§ Extract
[R] Advice on good programming practice, lexical scope

Gabor Grothendieck ggrothendieck at myway.com
Wed Sep 1 12:57:00 CEST 2004


Sixten Borg <sb <at> ihe.se> writes:

: 
: In "An Introduction to R" (See R help menu), there is an example of a 
function 'open.account' that makes use
: of the lexical scope in R.
: 
: I have a set of functions that can be used to output R tables and graphics 
into a single report document. (I am
: aware that several tools can do this already).
: 
: While reorganizing my code, I realize that I can collect my functions in a 
list, in the style of
: 'open.account' above. This will result in a list containing data and 
operations on those data. The data is
: for example the file name of the report. This also results in a rather large 
object instead of a set of rather
: small functions and a list of data.
: 
: Writing a package of these functions (or this object containing functions), 
would require documentation
: of each function. The style that I see in the R help is that the functions 
are not enclosed like this in a list. 
: 
: I like the idea of having the functions collected in a single list, but I 
think the documentation might be
: messy.

§ The task
From the mailing-list message on good programming practice and lexical scope, quote every sentence of Sixten Borg's quoted text that contains the word "list", in order of appearance and without the colons that mark quoted lines.

§ Dataset extract
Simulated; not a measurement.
{"formula": "LiCa3SbO6", "space_group": "R-3c", "property": "dielectric response", "method": {"name": "r²SCAN perturbation theory, at 0 K", "program": "dft", "known_error": "In our tests against measurements, in r²SCAN, electronic permittivities of main-group and closed-shell compounds were typically 4% too high (65 crystals), and static ones under 20 were 4% off (85, mostly measured at room temperature)."}, "notes": ["The indices and the reflectance, at normal incidence, hold well below the gap and above the vibrations, and the polarisability is by Clausius and Mossotti's relation. A single permittivity is a mean over directions, and the single index and the reflectance follow from the mean electronic permittivity. The principal indices are listed lowest first, and the birefringence is their spread.", "Tensors have x along a and y in the plane of a and b, and a Born tensor is that of the atom at its site's listed position, with a row for each direction of the field.", "The listed frequencies are harmonic, at Γ and transverse, with each degenerate set given once. Stability away from Γ wasn't calculated.", "The values leave out spin–orbit coupling.", "The remaining notes are on the crystal's structure and ground state.", "The gap in r²SCAN is typically 20 to 30% too narrow, by our tests."], "values": {"static_permittivity": 15.6, "electronic_permittivity": 3.41, "ionic_permittivity": 12.1, "refractive_index": 1.85, "principal_refractive_indices": [1.837, 1.853, 1.853], "birefringence": 0.016, "reflectance_below_the_gap": 0.089, "electronic_polarisability_Å3_per_formula_unit": 14.7, "static_permittivity_tensor": [[16.7, 0, 0], [0, 16.7, 0], [0, 0, 13.3]], "electronic_permittivity_tensor": [[3.43, 0, 0], [0, 3.43, 0], [0, 0, 3.37]], "born_charges_e": [{"site": "Li", "mean": 1.06, "tensor": [[0.89, 0, 0], [0, 0.89, 0], [0, 0, 1.38]]}, {"site": "Ca", "mean": 2.43, "tensor": [[2.41, 0, 0], [0, 2.51, 0.2], [0, 0.18, 2.37]]}, {"site": "Sb", "mean": 4.3, "tensor": [[4.39, 0.04, 0], [-0.04, 4.39, 0], [0, 0, 4.1]]}, {"site": "O", "mean": -2.11, "tensor": [[-1.94, 0.23, -0.2], [0.19, -2.28, 0.43], [-0.22, 0.45, -2.1]]}], "infrared_active_frequencies_cm-1": [129, 141, 146, 165, 210, 231, 240, 251, 258, 275, 341, 374, 432, 480, 603, 611, 639], "permittivity_that_each_adds": [3.4, 0.16, 0.15, 0.0, 0.27, 0.12, 3.18, 1.06, 0.66, 1.5, 0.3, 0.48, 0.15, 0.0, 0.31, 0.04, 0.37], "other_optical_frequencies_cm-1": [103, 147, 152, 160, 162, 171, 188, 220, 233, 236, 244, 265, 306, 319, 335, 383, 411, 421, 432, 443, 589, 637, 641, 715, 716], "highest_polar_longitudinal_frequency_cm-1": 728}, "structure": {"cell": {"a": 9.387, "c": 10.824}, "sites": [["Li", "6a", 0, 0, 0.25], ["Ca", "18e", 0.3458, 0, 0.25], ["Sb", "6b", 0, 0, 0], ["O", "36f", 0.0332, 0.1864, 0.3945]], "relaxed_in": "r²SCAN", "starting_structure": "a calculated one from the Materials Cloud three-dimensional crystals database, as copied in the data set Massive Atomic Diversity"}, "ground_state": {"method": "r²SCAN", "program": "dft", "energy_above_hull_meV_per_atom": 0, "magnetic_order": "none"}, "notes_on_the_results": {"notes": ["Of the 12.1 that the ions add to the mean permittivity, 3.40 comes from the vibration at 129 cm⁻¹ (kinetic energy 57% Li, 17% Ca, 16% O and 10% Sb), 3.18 from that at 240 cm⁻¹ (55% Ca and 39% O) and 1.50 from that at 275 cm⁻¹ (65% O, 17% Li and 17% Ca). The polar vibrations' mean frequency, weighted by what each adds and taken over inverse squares, is 190 cm⁻¹.", "The lowest optical vibration's kinetic energy is 57% O and 35% Li, and the highest one's 97% O.", "The structure's symmetry forbids piezoelectricity."]}, "run_times": {"this_property": ["r²SCAN DFPT Γ-point phonons, permittivity and Born charges with their ground state (22 atoms, 54 k-points, further k-points of its own for the field's response): 35 s on 16 vCPUs (AMD EPYC)."]}}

§ Exercise answer
- "While reorganizing my code, I realize that I can collect my functions in a list, in the style of 'open.account' above."
- "This will result in a list containing data and operations on those data."
- "This also results in a rather large object instead of a set of rather small functions and a list of data."
- "The style that I see in the R help is that the functions are not enclosed like this in a list."
- "I like the idea of having the functions collected in a single list, but I think the documentation might be messy."